Obviously we can't change history; there are libraries that do this anyway. But we should encourage library authors to (in the future) pretend that env vars don't exist.
The place where it makes sense for a library to read environment variables is where the program is not written to use that specific library. For example, I can link a program whose author has never heard of TCMalloc against TCMalloc rather than the system malloc, and then configure TCMalloc via environment variables. This does not require modifying a single line of code, while manually forwarding configuration onto the allocator would. Another common example is configuring sanitizers. Not having to do anything other than pass another command-line switch to the compiler is one of the things that makes them really painless to use.
I do think you'd be hard-pressed to find a situation where a program calling setenv() to configure a library actually makes sense. It's a pretty strong sign that someone made a bad decision. People will, however, make mistakes in API design.
If env vars don't exist, that makes it much harder (and more likely impossible) for users to modify library/application behavior at run time.
I agree with you that it would be much better if, when libA needs to set behavio Foo in libB, it called libB:setBehavior (Foo) rather than setenv ("LibBehavior", "Foo")
But let's not throw the baby out with the bathwater.

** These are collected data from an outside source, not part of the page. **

{"compound": "orthorhombic ordered Hf0.5Ti0.5O2", "space_group": "P21212", "system": "(010) slab, 5.1-Å-thick slab", "method": "rev-vdW-DF2", "ionization potential (IP) [eV]": 7.0}
{"compound": "ScGaN2", "space_group": "R-3m", "system": "(10-10) surface, 5.4 Å film", "method": "HSE03", "remark": "doubtful: the cells may differ in a second way, such as a distortion that only some of them made, so their differences needn't come from the stated change", "ionization potential (IP) [eV]": 3.9}
{"compound": "rutile GeO2", "space_group": "P42/mnm", "system": "(100) surface, 9.0 Å film", "method": "PBE", "ionization potential (IP) [eV]": 8.4}
{"compound": "Pb8SeS7", "system": "sheet", "method": "revTPSS", "ionization potential (IP) [eV]": 4.4}
{"compound": "monoclinic AlGaInN3", "space_group": "P21", "system": "(100) slab, 9.8-Å-thick slab", "method": "PBE0@PBE", "ionization potential (IP) [eV]": 6.6}
{"compound": "monoclinic MnPS3", "space_group": "C2/m", "system": "freestanding sheet, 2L", "method": "r2SCAN+rVV10", "remark": "not the ground state", "ionization potential (IP) [eV]": 5.7}
{"compound": "trigonal Al2InN4Sc", "space_group": "P3m1", "system": "(11-20) slab, 6.6-Å-thick slab", "method": "B3LYP", "ionization potential (IP) [eV]": 5.6}
{"compound": "rhombohedral ordered In0.5Ga0.5Se", "space_group": "R3m", "system": "freestanding sheet, 1L", "method": "LDA", "remark": "doubtful", "ionization potential (IP) [eV]": 6.3}
{"compound": "tetragonal BeO2Zn", "space_group": "I-42d", "system": "(110) slab, 4.5-Å-thick slab", "method": "LDA", "ionization potential (IP) [eV]": 6.6}
{"compound": "rock-salt SrTe", "space_group": "Fm-3m", "system": "(001) slab, 13.4-Å-thick slab", "method": "PBE", "ionization potential (IP) [eV]": 4.5}
{"compound": "InGaN2", "space_group": "Pmn21", "system": "(100) surface, 10.2 Å film", "method": "PBE+D3(BJ)", "ionization potential (IP) [eV]": 5.5}
{"compound": "InCu3O2", "space_group": "R-3m", "system": "(0001) surface, 13.0 Å film", "method": "PBEsol", "ionization potential (IP) [eV]": 4.3}
{"compound": "trigonal MoSeTe", "space_group": "P-3m1", "system": "freestanding sheet, 1L", "method": "LDA", "remark": "doubtful", "ionization potential (IP) [eV]": 5.1}
{"compound": "hexagonal BP", "space_group": "P63/mmc", "system": "freestanding sheet, 1L", "method": "LDA", "ionization potential (IP) [eV]": 5.3}
{"compound": "trigonal GeMgN2", "space_group": "P3m1", "system": "(11-20) slab, 4.8-Å-thick slab", "method": "HSE06@PBE", "ionization potential (IP) [eV]": 6.1}
{"compound": "C", "space_group": "R-3", "system": "(10-11) surface, 13.4 Å film, hydrogen-capped", "method": "HSE06@PBE", "ionization potential (IP) [eV]": 4.5}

Simulation summary

(H3O)NO3 (Pna21) / r²SCAN+rVV10 / avg. Bader charge (N): 0.89 e / avg. Bader charge (H): 0.67 e / avg. Bader charge (O): -0.73 e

Calculated properties

InGaAl2P4 (P-4m2), 2 + 2 superlattice | HSE06@PBE | calculated band gap 2.28 eV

Yeah, the cows have certainly gotten out already.
I’ll take a config file over an envvar 100% of the time.
> Mutable global state is evil. Friends don’t let friends use mutable global state.
Throw away your CPU and RAM then.
Your CPU has an MMU in order to (among other things) let the OS prevent mutable global state.
And disks. And the cloud. Or basically, you know, computers.
Don't threaten me with a good time.
The universe, you mean.
Ah yes, the cloud where we all happily share compute resources without any restrictions to avoid stomping on each others toes.
I can not possibly roll my eyes hard enough.
Go ahead and write lots of mutable global statics. But when your program crashes randomly and you need my help to debug and it is, once again, a global mutable then you have to perform a walk of shame.
what do you suggest as alternative?
the problem is not linux, not mutable global state or resources and not libc.
the problem is not getting time at work to do things properly. like spotting this in GDB before the issue hit, because your boss gave you time to tirelessly debug and reverse your code and anything it touches....
there is too much money in halfbaked code. sad but true.
It definitely is the current libc. That one's proven by systems which do not have the same problem. Then the next layer problem is trying to pretend we can get everyone to pay attention and avoid bugs in code instead of forcing interfaces and implementations where those bugs are not possible.
libc moved the world into the Information Age
In the same way that Yersinia pestis moved the world into the Renaissance?
Yes, neither were memory or thread safe
What's your preferred alternative?
Don’t use a mouse or a monitor then.
The whole point of Rust is memory safety, not thread safety...
Rust literally bakes data race safety into the language. While it does not resolve general race conditions, thread safety issues which cause memory unsafety (which an UAF or dangling pointer would be) are very much within its remit.